It's a welcome home, decades overdue.

Dozens of travelers, waiting on departure, stand and applaud as a tall man dressed in 18th century regalia rings a loud bell and welcomes veterans at the Baltimore airport.

"A lot of these men never had a welcome home,” said Fred Taylor, who’s dressed as a town crier. “And it’s my chance to give them a welcome home."

Forty San Antonio veterans arrived in Baltimore on Friday to cheers and applause that many of these soldiers, airmen, sailors, and Marines never knew during their active duty.

It's the ninth trip organized by Honor Flight San Antonio, a local 501(c)3 nonprofit which is part of the Honor Flight Network. The concept began more than a decade ago as a means to assist aging World War II veterans see the memorial on the Washington Mall dedicated to the war in which they fought.

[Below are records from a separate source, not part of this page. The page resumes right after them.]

# Simulated properties of TiXeO3, polymorph S7 (part 1 of 2)

The nominal charges in TiXeO3 are Ti +4, Xe +2 and O -2. A structure search gave the polymorphs and their orderings their names. “The learned potential” is the interatomic potential of that search. PET-MAD and PET-OMat are open learned potentials, and are named wherever they're used. Our DFT code, like VASP, is a plane-wave DFT code. These logs supplement a report on the compound, whose other calculations supply the inputs that aren't derived here.

S7, an ordered state, as relaxed in r²SCAN+rVV10 with no U, in fractional coordinates:
P1; a 7.420, b 8.972, c 20.684, α 87.6, β 85.5, γ 90.0
Ti 0.995 0.201 0.451
Ti 0.722 0.024 0.558
Ti 0.496 0.534 0.451
Ti 0.222 0.357 0.558
Ti 0.995 0.867 0.451
Ti 0.222 0.691 0.558
Ti 0.495 0.201 0.451
Ti 0.222 0.024 0.558
Ti 0.995 0.534 0.451
Ti 0.722 0.357 0.558
Ti 0.495 0.867 0.451
Ti 0.722 0.691 0.558
Xe 0.182 0.486 0.087
Xe 0.930 0.793 0.755
Xe 0.290 0.747 0.256
Xe 0.933 0.306 0.746
Xe 0.285 0.241 0.265
Xe 0.222 0.806 0.927
Xe 0.673 0.765 0.085
Xe 0.431 0.045 0.748
Xe 0.789 0.996 0.254
Xe 0.430 0.560 0.754
Xe 0.789 0.505 0.259
Xe 0.742 0.499 0.923
O 0.834 0.063 0.888
O 0.711 0.186 0.608
O 0.739 0.198 0.480
O 0.978 0.027 0.529
O 0.158 0.910 0.102
O 0.007 0.039 0.401
O 0.608 0.251 0.126
O 0.210 0.519 0.608
O 0.239 0.532 0.480
O 0.478 0.360 0.529
O 0.690 0.998 0.892
O 0.507 0.372 0.401
O 0.171 0.030 0.126
O 0.709 0.853 0.608
O 0.739 0.865 0.480
O 0.478 0.693 0.529
O 0.229 0.384 0.905
O 0.508 0.706 0.401
O 0.461 0.205 0.996
O 0.211 0.186 0.608
O 0.239 0.198 0.480
O 0.478 0.027 0.529
O 0.882 0.110 0.028
O 0.506 0.039 0.401
O 0.235 0.265 0.880
O 0.712 0.519 0.608
O 0.739 0.531 0.481
O 0.978 0.360 0.529
O 0.450 0.075 0.014
O 0.006 0.372 0.401
O 0.015 0.174 0.004
O 0.212 0.853 0.608
O 0.239 0.864 0.480
O 0.978 0.694 0.529
O 0.694 0.355 0.102
O 0.004 0.706 0.401
Ti has 6 O at 1.81–2.20 Å; O–O contacts of 1.21 Å; Ti–Ti contacts of 2.99 Å.
By those neighbours, the Ti polyhedra share corners and edges with one another and form sheets; no two Xe share an anion. All the bonds between cations and anions together form isolated groups and sheets.

A calculation below may use another cell or other axes, or relax the structure again.

## Charges and bonding of TiXeO3 in polymorph S7

It is one ordered structure, in space group P1.

Bader's analysis divides space at the surfaces across which the electron density has no gradient, so that each nucleus has a basin. The basins were found in the density of all electrons, rebuilt from the projector-augmented waves, with the weights of Yu and Trinkle in critic2. The smooth valence density was then added up in them, since a grid can't resolve the cusps at the nuclei.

The trips now include Korean and Vietnam War veterans.

"I want to go to the wall,” said Vietnam Veteran Col. Walter Lyssy. “And I'd like to go with fellow soldiers."

Col. Lyssy grew up in McCook, Texas but lives in San Antonio now. He spent a career in the Army Signal Corps, including one tour as a captain in Vietnam with the 101st Airborne, where he lost two men.

"As they were walking off the landing zone, one of the radio operators stepped on a booby trap. We had a lot of booby traps,” he recalled. "But it killed him and the other radio operator right there. I'm the guy who selected them, and who do you select? Your best soldiers."

It was 1971. The war was supposed to be winding down.

"Sent ‘em out, and they didn't come back," he said.

Col. Lyssy has plenty of maps and articles about exactly what happened, but the details that matter are two names: Daryll Clodfelter and Billy Ray Price.

In Washington D.C., the veterans spent an entire day visiting the monuments to individual branches of the military, including the Navy Memorial, the Marines’ Iwo Jima Memorial, and the sprawling Air Force Memorial.

Then on day two, the war memorials. They start with a presentation of colors and a bugler playing “Taps” at the World War II Memorial. Then, just as the rain began to fall, they approached the Vietnam Wall.

Hundreds of other visitors brave the dreary weather alongside the San Antonio veterans. Some use umbrellas or raincoats. Others have nothing to shield them from the light rain.

More than 58,000 names of servicemembers lost in the Vietnam War are etched in panels of black granite. Even knowing which panel, individual names can be hard to find.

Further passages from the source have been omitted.